| Your task |
Use the news post about Profiler version 0.9.6 to answer these short questions.
1. What is the main new feature of the 0.9.6 version?
2. Which two kinds of symbols does the DemangleSymbolName function demangle?
3. From whom did some requests for Mach-O support come?
---------- Excerpted passage ----------
News for version 0.9.6

The new 0.9.6 version of the Profiler is out. The main new feature is the support for Mach-O files. Since this feature stands on its own, it did make sense to postpone other features to the next version and in the meanwhile let our users benefit from this addition.

Here’s the changelist:

added support for Mach-O files
added support for fat/universal binaries
added support for Apple code signatures
– exposed DemangleSymbolName to Python

The DemangleSymbolName function demangles both VC++ and GCC symbols. Its use is straightforward:

from Pro.Core import DemangleSymbolName
demangled = DemangleSymbolName("__ZNK8OSObject14getRetainCountEv")
print(demangled)
# outputs: OSObject::getRetainCount() const

Mach-O support (including Universal Binaries and Apple Code Signatures)

The reason behind this addition is that before undertaking the next big step in the road map of the Profiler there was some spare time to dedicate to some extra features for the upcoming 0.9.6 version. There have also been some customer requests for Mach-O support, so we hope that this will satisfy their request. While there are still some things left which would be useful and nice to add to the Mach-O support, they are not many.
---------- Supplied records ----------
# Predictions of a model fitted to DFT for known or invented materials (not calculations)

* ZrNBr (R-3m), C on N's site, in the growth that favours it most: ML-r2SCAN+rVV10 with HSE06 band edges (remark: further charges may be stable) ΔHf (EF = E_VBM + Eg/2) 1.7 eV
* La2SeS2 (Immm), Li substituting for S (Li_S), growth conditions most conducive to defect formation: ML-r2SCAN+rVV10 with HSE06 band edges (remark: further charges may be stable) ΔHf (EF = E_VBM + Eg/2) 0.3 eV
* TaON (P2_1/c), Se substituting for N (Se_N), growth conditions most conducive to defect formation: ML-r2SCAN with HSE06 band edges (remark: further charges may be stable) ΔHf (EF = E_VBM + Eg/2) 2.6 eV
* CdZnO2 (Pna21), N on O's site, in the growth that favours it most: ML-r2SCAN with HSE06 band edges (remark: further charges may be stable) ΔHf (EF = E_VBM + Eg/2) 3.2 eV
* MgIn2SnO6 (Pna2_1), In interstitial (In_i), growth conditions most conducive to defect formation: ML-r2SCAN with HSE06 band edges (remark: further charges may be stable) ΔHf (EF = E_VBM + Eg/2) 0.2 eV
* Y2ZnSe4 (Pnma), missing Y atom (V_Y), growth conditions most conducive to defect formation: ML-r2SCAN with HSE06 band edges (remark: further charges may be stable) ΔHf (EF = E_VBM + Eg/2) 1.7 eV
* Ga2Te3 (Cc), I on Te's site, in the growth that favours it most: ML-r2SCAN+rVV10 with HSE06 band edges (remark: further charges may be stable) ΔHf (EF = E_VBM + Eg/2) 1.2 eV
* RbB3O5 (P2_12_12_1), Rb-on-B antisite defect (Rb_B), growth conditions most conducive to defect formation: ML-r2SCAN with HSE06 band edges (remark: further charges may be stable) ΔHf (EF = E_VBM + Eg/2) 3.7 eV
* ScN (Fm-3m), interstitial H, in the growth that favours it most: ML-r2SCAN with HSE06 band edges (remark: further charges may be stable) ΔHf (EF = E_VBM + Eg/2) 1.2 eV
* Ti2FePtSb2 (I-42d), B interstitial defect (B_i), growth conditions most conducive to defect formation: ML-r2SCAN with HSE06 band edges (remark: further charges may be stable) ΔHf (EF = E_VBM + Eg/2) 3.5 eV
* MgC20N2F28 (P-1), Ag substituting for Mg (Ag_Mg): an ML model of the study of a defect (r2SCAN+rVV10, against HSE06's band edges) (remark: further charges may be stable) E_f(defect) at EF = (EV + EC)/2 for the most favorable chemical potentials -0.7 eV
* SiO2 (P212121), interstitial H: an ML model of the study of a defect (r2SCAN, against HSE06's band edges) (remark: further charges may be stable) E_f(defect) at EF = (EV + EC)/2 for the most favorable chemical potentials 1.8 eV
* Bi4As2Se3 (P-3m1), H interstitial defect (H_i): an ML model of the study of a defect (r2SCAN+rVV10, against HSE06's band edges) (remark: further charges may be stable) E_f(defect) at EF = (EV + EC)/2 for the most favorable chemical potentials 0.9 eV
* WN2 (P6_422), Mn substituting for W (Mn_W): an ML model of the study of a defect (r2SCAN, against HSE06's band edges) (remark: further charges may be stable) E_f(defect) at EF = (EV + EC)/2 for the most favorable chemical potentials 2.8 eV
* Sr3(BO3)P (Cc), missing B atom (V_B), growth conditions most conducive to defect formation: ML-r2SCAN with HSE06 band edges (remark: further charges may be stable) ΔHf (EF = E_VBM + Eg/2) 3.5 eV
* AgHg2AlS4 (Pmn2_1), H interstitial defect (H_i), growth conditions most conducive to defect formation: ML-r2SCAN with HSE06 band edges (remark: further charges may be stable) ΔHf (EF = E_VBM + Eg/2) 0.7 eV
* CaSc2O4 (Pnma), H substituting for O (H_O): an ML model of the study of a defect (r2SCAN, against HSE06's band edges) (remark: further charges may be stable) E_f(defect) at EF = (EV + EC)/2 for the most favorable chemical potentials 0.1 eV
* GaAs (P6_3mc), missing As atom (V_As), growth conditions most conducive to defect formation: ML-r2SCAN with HSE06 band edges (remark: further charges may be stable) ΔHf (EF = E_VBM + Eg/2) 2.7 eV
* ZrSn2O6 (P-31m), interstitial H: an ML model of the study of a defect (r2SCAN, against HSE06's band edges) (remark: further charges may be stable) E_f(defect) at EF = (EV + EC)/2 for the most favorable chemical potentials -0.1 eV
* Ba3Pu3Np4Te2O24 (Cc), Sr substituting for Ba (Sr_Ba): an ML model of the study of a defect (r2SCAN+rVV10, against HSE06's band edges) (remark: further charges may be stable) E_f(defect) at EF = (EV + EC)/2 for the most favorable chemical potentials 0.2 eV
* Zn4V2O9 (P2_1), H interstitial defect (H_i), growth conditions most conducive to defect formation: ML-r2SCAN with HSE06 band edges (remark: further charges may be stable) ΔHf (EF = E_VBM + Eg/2) 0.1 eV
* Ta3N5 (Cmcm), O interstitial defect (O_i): an ML model of the study of a defect (r2SCAN, against HSE06's band edges) (remark: further charges may be stable) E_f(defect) at EF = (EV + EC)/2 for the most favorable chemical potentials 2.9 eV
* BaGeO3 (C2/c), Sb substituting for Ge (Sb_Ge), growth conditions most conducive to defect formation: ML-r2SCAN with HSE06 band edges (remark: further charges may be stable) ΔHf (EF = E_VBM + Eg/2) 1.1 eV
* MoN2 (P-6m2), O substituting for N (O_N): an ML model of the study of a defect (r2SCAN, against HSE06's band edges) (remark: further charges may be stable) E_f(defect) at EF = (EV + EC)/2 for the most favorable chemical potentials 2.3 eV
* Ba6SrZr(BO3)6 (R-3), N substituting for O (N_O), growth conditions most conducive to defect formation: ML-r2SCAN with HSE06 band edges (remark: further charges may be stable) ΔHf (EF = E_VBM + Eg/2) 1.6 eV
* Sr9Ga7BP14 (P2_1), Si substituting for B (Si_B), growth conditions most conducive to defect formation: ML-r2SCAN with HSE06 band edges (remark: further charges may be stable) ΔHf (EF = E_VBM + Eg/2) 0.9 eV
* Rb3ZnCu2As3 (P-1), Rb interstitial (Rb_i), growth conditions most conducive to defect formation: ML-r2SCAN with HSE06 band edges (remark: further charges may be stable) ΔHf (EF = E_VBM + Eg/2) 1.9 eV
* HgZnSe2 (I-42d), Zn-on-Hg antisite defect (Zn_Hg), growth conditions most conducive to defect formation: ML-r2SCAN+rVV10 with HSE06 band edges (remark: further charges may be stable) ΔHf (EF = E_VBM + Eg/2) 0.0 eV
* NaSrSnSe (F-43m), Co substituting for Sn (Co_Sn), growth conditions most conducive to defect formation: ML-r2SCAN+rVV10 with HSE06 band edges (remark: further charges may be stable) ΔHf (EF = E_VBM + Eg/2) 1.6 eV
* CaZn2(AsO4)2 (P-1), F substituting for As (F_As), growth conditions most conducive to defect formation: ML-r2SCAN with HSE06 band edges (remark: further charges may be stable) ΔHf (EF = E_VBM + Eg/2) 5.9 eV
* Sb4Se3Te3 (Pmc21), Sn on Sb's site, in the growth that favours it most: ML-r2SCAN+rVV10 with HSE06 band edges (remark: further charges may be stable) ΔHf (EF = E_VBM + Eg/2) 0.2 eV
* Zr4TiSnO12 (P2_1), missing O atom (V_O), growth conditions most conducive to defect formation: ML-r2SCAN with HSE06 band edges (remark: further charges may be stable) ΔHf (EF = E_VBM + Eg/2) 0.5 eV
----------
| Answer for this exercise |
1. Support for Mach-O files.
2. VC++ and GCC symbols.
3. Customers.